A nonlinear black-box structure for a dynamical system is a model structure that is prepared to describe virtually any nonlinear dynamics. There has been considerable recent interest in this area, with structures based on neural networks, radial basis networks, wavelet networks and hinging hyperplanes, as well as wavelet-transform-based methods and models based on fuzzy sets and fuzzy rules. This paper describes all these approaches in a common framework, from a user's perspective. It focuses on what are the common features in the different approaches, the choices that have to be made and what considerations are relevant for a successful system-identification application of these techniques.
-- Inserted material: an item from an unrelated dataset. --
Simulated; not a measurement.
{"formula": "CaF2", "space_group": "Fm-3m", "property": "a dopant's or impurity's charge states, levels and formation energy", "of": {"defect": "Ge on Ca's site"}, "series": ["Guests on Ca's site in CaF2 (Fm-3m)", "Ge on Ca's site in different crystals"], "results": {"r²SCAN": {"method": {"name": "r²SCAN supercell at one k-point, searched from several starting structures in PBEsol, corrected for its size, and set against HSE06's band edges, with the energies of the states that are stable or nearly so from a larger supercell of 117 atoms", "program": "VASP 6.6.1 for the supercells and the alignment of the band edges, and our DFT code for the host's permittivities, gap in HSE06 and competing phases, with our own scripts for the search, the relaxations and the size correction", "known_error": "As it's run here, against 16 measured levels of s and p elements on a site (12 in Si or Ge), this method was 0.09 eV off on average, or 7% of the gap (34% at worst), where guessing mid-gap is 31% off. That passed our mark. It gave no value for 2 more. The tests of the method as it's run here weren't blind: the calculation, and our rules for which values count, were refined after results on those cases had been seen, though nothing was fitted to them. Formation energies were checked only for 8 interstitial 3d metals in Si, and were 0.43 eV (16%) from measured ones on average, and mostly too low.", "formation_energies": "They are VASP's, all raised by 0.08 eV, which is our DFT code's difference from it on single points at a charge of 0, each with its own elements. That is because VASP's PAW files here are lighter. At a charge of +2 the shifted energy still lies about 0.37 eV above our DFT code's."}, "values": {"host_band_gap_in_HSE06_eV": 9.44, "stable_charges": [2, 0, -1, -2, -3, -4], "further_charges_may_be_stable": true, "transition_levels": [{"charges": "+2/0", "above_valence_band_eV": 3.9, "below_conduction_band_eV": 5.55}, {"charges": "0/-1", "above_valence_band_eV": 7.99, "below_conduction_band_eV": 1.46}, {"charges": "-1/-2", "above_valence_band_eV": 8.15, "below_conduction_band_eV": 1.29}, {"charges": "-2/-3", "above_valence_band_eV": 8.18, "below_conduction_band_eV": 1.27}, {"charges": "-3/-4", "above_valence_band_eV": 9.19, "below_conduction_band_eV": 0.26}], "formation_energy_with_fermi_level_at_valence_band_top_eV": {"+2": -6.74, "+1": -2.15, "0": 1.06, "-1": 9.05, "-2": 17.2, "-3": 25.38, "-4": 34.57}, "formation_energy_with_fermi_level_in_mid_gap_eV": 1.06, "growth_for_these_energies": {"favours_the_defect": "most", "chemical_potentials_from_elements_at_0_K_eV": {"Ge": 0.0, "Ca": -5.87}, "in_equilibrium_with": ["elemental Ge", "solid CaGeF₆ (structure by analogy)"]}, "unpaired_electrons": {"+2": 0, "0": 0, "-1": 1, "-2": 0, "-3": 1, "-4": 0}, "capture_of_a_carrier": {"charge_before": -1, "captures": "hole", "zero_phonon_line_eV": 7.99, "relaxation_energy_eV": 2.54, "mean_phonon_energy_meV": 33, "huang_rhys_factor": 77.9, "classical_barrier_to_nonradiative_capture_eV": 2.93, "emission_peak_if_radiative_eV": 5.45, "emission_width_at_300_K_eV": 0.91}}, "bader_charges": {"method": "Bader's partition of r²SCAN's density in our DFT code, on VASP's structures and spins, in units of e. They are usually much smaller than formal charges.", "by_the_cell's_charge": {"+2": {"guest": 2.81, "atom_that_it_replaces": 1.69, "nearest_neighbours": [{"element": "F", "count": 6, "mean_charge": -0.77, "in_the_perfect_crystal": -0.85}]}, "0": {"guest": 1.56, "atom_that_it_replaces": 1.69, "nearest_neighbours": [{"element": "F", "count": 8, "mean_charge": -0.83, "in_the_perfect_crystal": -0.85}]}, "−1": {"guest": 0.87, "atom_that_it_replaces": 1.69, "nearest_neighbours": [{"element": "F", "count": 4, "mean_charge": -0.84, "in_the_perfect_crystal": -0.85}]}, "−2": {"guest": 0.2, "atom_that_it_replaces": 1.69, "nearest_neighbours": [{"element": "F", "count": 4, "mean_charge": -0.85, "in_the_perfect_crystal": -0.85}]}, "−3": {"guest": -0.54, "atom_that_it_replaces": 1.69, "nearest_neighbours": [{"element": "F", "count": 2, "mean_charge": -0.85, "in_the_perfect_crystal": -0.85}]}, "−4": {"guest": -1.14, "atom_that_it_replaces": 1.69, "nearest_neighbours": [{"element": "F", "count": 2, "mean_charge": -0.85, "in_the_perfect_crystal": -0.85}]}}}, "second_code": {"method": "Our DFT code repeated the stable states in r²SCAN as single points on VASP's structures and spins, with its own PAW files and its own energies of the elements. It then searched each for a lower electronic state, with the spin free and the atoms held. The structures, the band edges, any change in a larger supercell and any hydrogen-like estimate are taken from the first calculation, so those aren't checked.", "levels_above_valence_band": {"(+2/0)": {"VASP_eV": 3.9, "dft_eV": 4.08, "difference_as_percent_of_the_gap": 2.0}, "(0/−1)": {"VASP_eV": 7.99, "dft_eV": 7.89, "difference_as_percent_of_the_gap": -1.0}, "(−1/−2)": {"VASP_eV": 8.15, "dft_eV": 8.13, "difference_as_percent_of_the_gap": -0.2}, "(−2/−3)": {"VASP_eV": 8.18, "dft_eV": 8.1, "difference_as_percent_of_the_gap": -0.8}, "(−3/−4)": {"VASP_eV": 9.19, "dft_eV": 9.11, "difference_as_percent_of_the_gap": -0.8}}, "formation_energy_from_the_elements_in_mid_gap": {"VASP_eV": 6.86, "dft_eV": 6.93, "difference_as_percent": 1.1}, "search_by_charge": {"+2": "It found no state more than 0.05 eV lower.", "0": "It found no state more than 0.05 eV lower.", "−1": "It found no state more than 0.05 eV lower.", "−2": "It found no state more than 0.05 eV lower.", "−3": "It found no state more than 0.05 eV lower.", "−4": "It found no state more than 0.05 eV lower."}}, "g0w0": {"method": "Our DFT code ran G₀W₀ from r²SCAN, without spin–orbit coupling, on the host's own cell, with a k-mesh of 4×4×4, and on the defect's closed shells, with the supercell's 60 sites and one k-point. A closed shell's quasiparticle gives the level with the atoms held, and our own code corrects that for the cell's size, taking its charge as a point. VASP's energy of the relaxation that follows is added where an electron leaves, and subtracted where one arrives. A level that takes several electrons at once is the mean of its steps. These levels weren't converged in the cell's size or checked against measurements, and a d or f level can depend strongly on the functional from which G₀W₀ starts.", "host's_gap_eV": 11.57, "levels": {"(+2/0)": {"r²SCAN's_level_as_percent_of_HSE06's_gap": 41, "G₀W₀'s_level_above_its_valence_band_eV": 5.22, "as_percent_of_its_gap": 45, "steps": [{"from_charge": 2, "to_charge": 1, "G₀W₀'s_level_with_the_atoms_held_eV": 9.69, "r²SCAN's_relaxation_energy_eV": 3.13, "change_in_a_larger_supercell_eV": -0.33}, {"from_charge": 0, "to_charge": 1, "G₀W₀'s_level_with_the_atoms_held_eV": 2.34, "r²SCAN's_relaxation_energy_eV": 1.86, "change_in_a_larger_supercell_eV": 0.01}]}, "(0/−1)": {"r²SCAN's_level_as_percent_of_HSE06's_gap": 85, "G₀W₀'s_level_above_its_valence_band_eV": 9.72, "as_percent_of_its_gap": 84, "steps": [{"from_charge": 0, "to_charge": -1, "G₀W₀'s_level_with_the_atoms_held_eV": 11.67, "r²SCAN's_relaxation_energy_eV": 1.93, "change_in_a_larger_supercell_eV": -0.02}]}, "(−1/−2)": {"r²SCAN's_level_as_percent_of_HSE06's_gap": 86, "G₀W₀'s_level_above_its_valence_band_eV": 9.66, "as_percent_of_its_gap": 83, "steps": [{"from_charge": -2, "to_charge": -1, "G₀W₀'s_level_with_the_atoms_held_eV": 7.94, "r²SCAN's_relaxation_energy_eV": 1.68, "change_in_a_larger_supercell_eV": 0.04}]}, "(−2/−3)": {"r²SCAN's_level_as_percent_of_HSE06's_gap": 87, "G₀W₀'s_level_above_its_valence_band_eV": 9.8, "as_percent_of_its_gap": 85, "steps": [{"from_charge": -2, "to_charge": -3, "G₀W₀'s_level_with_the_atoms_held_eV": 12.1, "r²SCAN's_relaxation_energy_eV": 2.32, "change_in_a_larger_supercell_eV": 0.02}]}, "(−3/−4)": {"r²SCAN's_level_as_percent_of_HSE06's_gap": 97, "G₀W₀'s_level_above_its_valence_band_eV": 10.91, "as_percent_of_its_gap": 94, "steps": [{"from_charge": -4, "to_charge": -3, "G₀W₀'s_level_with_the_atoms_held_eV": 9.74, "r²SCAN's_relaxation_energy_eV": 1.04, "change_in_a_larger_supercell_eV": 0.12}]}}}}, "HSE06": {"method": {"name": "HSE06 supercell at one k-point, with the atoms relaxed from where r²SCAN left them after a search in PBEsol, and corrected for its size, with r²SCAN's changes of energy in a larger supercell of 117 atoms", "program": "Our DFT code, after the semilocal runs in VASP 6.6.1, with our own scripts for the search, the relaxations and the size correction", "known_error": "As it's run here, against 18 measured levels of s and p elements on a site (13 in Si or Ge), this method was 0.08 eV off on average, or 9% of the gap (36% at worst), and mostly too high, where guessing mid-gap is 32% off. That passed our mark. The tests of the method as it's run here weren't blind: the calculation, and our rules for which values count, were refined after results on those cases had been seen, though nothing was fitted to them."}, "values": {"host_band_gap_eV": 9.44, "stable_charges": [2, 0, -1, -2, -3, -4], "further_charges_may_be_stable": true, "transition_levels": [{"charges": "+2/0", "above_valence_band_eV": 4.17, "below_conduction_band_eV": 5.27}, {"charges": "0/-1", "above_valence_band_eV": 8.01, "below_conduction_band_eV": 1.43}, {"charges": "-1/-2", "above_valence_band_eV": 8.22, "below_conduction_band_eV": 1.22}, {"charges": "-2/-3", "above_valence_band_eV": 8.3, "below_conduction_band_eV": 1.14}, {"charges": "-3/-4", "above_valence_band_eV": 9.12, "below_conduction_band_eV": 0.33}], "capture_of_a_carrier": {"charge_before": -1, "captures": "hole", "zero_phonon_line_eV": 8.01, "relaxation_energy_eV": 2.59, "mean_phonon_energy_meV": 34, "huang_rhys_factor": 75.7, "classical_barrier_to_nonradiative_capture_eV": 2.83, "emission_peak_if_radiative_eV": 5.42, "emission_width_at_300_K_eV": 0.92}}}, "DD-RSH-CAM": {"method": {"name": "DD-RSH-CAM supercell at one k-point, with the atoms relaxed from where r²SCAN left them after a search in PBEsol, and corrected for its size, with r²SCAN's changes of energy in a larger supercell of 117 atoms", "program": "Our DFT code, after the semilocal runs in VASP 6.6.1, with our own scripts for the search, the relaxations and the size correction", "known_error": "As it's run here, against 16 measured levels of s and p elements on a site (13 in Si or Ge), this method was 0.10 eV off on average, or 10% of the gap (42% at worst), and mostly too high, where guessing mid-gap is 31% off. That passed our mark. It gave no value for 2 more. The tests of the method as it's run here weren't blind: the calculation, and our rules for which values count, were refined after results on those cases had been seen, though nothing was fitted to them."}, "values": {"host_band_gap_eV": 13.34, "stable_charges": [2, 0, -1, -3, -4], "further_charges_may_be_stable": true, "transition_levels": [{"charges": "+2/0", "above_valence_band_eV": 7.58, "below_conduction_band_eV": 5.76}, {"charges": "0/-1", "above_valence_band_eV": 10.52, "below_conduction_band_eV": 2.82}, {"charges": "-1/-3", "above_valence_band_eV": 11.0, "below_conduction_band_eV": 2.34}, {"charges": "-3/-4", "above_valence_band_eV": 12.01, "below_conduction_band_eV": 1.33}], "capture_of_a_carrier": {"charge_before": -1, "captures": "hole", "zero_phonon_line_eV": 10.52, "relaxation_energy_eV": 2.69, "mean_phonon_energy_meV": 36, "huang_rhys_factor": 75.5, "classical_barrier_to_nonradiative_capture_eV": 5.71, "emission_peak_if_radiative_eV": 7.83, "emission_width_at_300_K_eV": 0.94}}}}, "agreement": "The functionals r²SCAN, HSE06 and DD-RSH-CAM agree that this defect can turn positive (a donor level) or negative (an acceptor level), but not on its charges: in r²SCAN and HSE06 it is stable at a charge of +2, 0, −1, −2, −3 and −4; in DD-RSH-CAM at +2, 0, −1, −3 and −4. A level counts here however deep it is, and needn't dope the crystal. Further charges may be stable in each. Of the levels that can be compared, (+2/0) differs most: r²SCAN, HSE06 and DD-RSH-CAM put it 41%, 44% and 57% of the way up their gaps, and differ by 16% of the gap. These results aren't independent: the hybrids start from r²SCAN's structures and spins, or from each other's, and try no other charge, and r²SCAN takes HSE06's band edges.", "formation_energy_from_the_elements_in_mid_gap": {"about": "The guest comes from its element at 0 K, and any atom that it replaces returns to its own, so no compound limits their chemical potentials. The Fermi level is in the middle of HSE06's gap, and each method has its own lowest charge there. The elements have r²SCAN's structures and magnetic orders in each method, but for weak moments and moves worth under 0.05 eV, and any change that r²SCAN found in a larger supercell is added in each. Unless it's noted otherwise, the r²SCAN and rev-vdW-DF2 values are VASP's, shifted by our DFT code's difference from it on single points in r²SCAN. The HSE06 value comes from the same code and supercells as its levels, with no dispersion forces. The rev-vdW-DF2 value comes from single points in VASP on r²SCAN's structures and spins, at each charge within 0.5 eV of the lowest in r²SCAN. HSE06's and rev-vdW-DF2's formation energies haven't been checked against measurements.", "r²SCAN": {"program": "VASP, shifted towards our DFT code", "charge": 0, "energy_eV": 6.93}, "HSE06": {"program": "our DFT code", "charge": 0, "energy_eV": 6.65, "by_charge_with_fermi_level_at_valence_band_top_eV": {"+2": -1.69, "0": 6.65, "−1": 14.66, "−2": 22.89, "−3": 31.19, "−4": 40.31}}, "rev-vdW-DF2": {"program": "VASP, shifted towards our DFT code", "charge": 0, "energy_eV": 6.14}, "agreement": {"on_the_sign": "they agree", "spread_eV": 0.79, "spread_as_percent_of_the_mean_size": 12}}, "explaining_quantities": {"about": "These are for the first supercell, and the charges that came out stable, except those whose energy is only an estimate. Each functional relaxes from the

It is pointed out that the nonlinear structures can be seen as a concatenation of a mapping form observed data to a regression vector and a nonlinear mapping from the regressor space to the output space. These mappings are discussed separately. The latter mapping is usually formed as a basis function expansion. The basis functions are typically formed from one simple scalar function, which is modified in terms of scale and location. The expansion from the scalar argument to the regressor space is achieved by a radial- or a ridge-type approach, Basic techniques for estimating the parameters in the structures are criterion minimization, as well as two-step procedures, where first the relevant basis functions are determined, using data, and then a linear least-squares step to determine the coordinates of the function approximation. A particular problem is to deal with the large number of potentially necessary parameters. This is handled by making the number of 'used' parameters considerably less than the number of 'offered' parameters, by regularization, shrinking, pruning or regressor selection.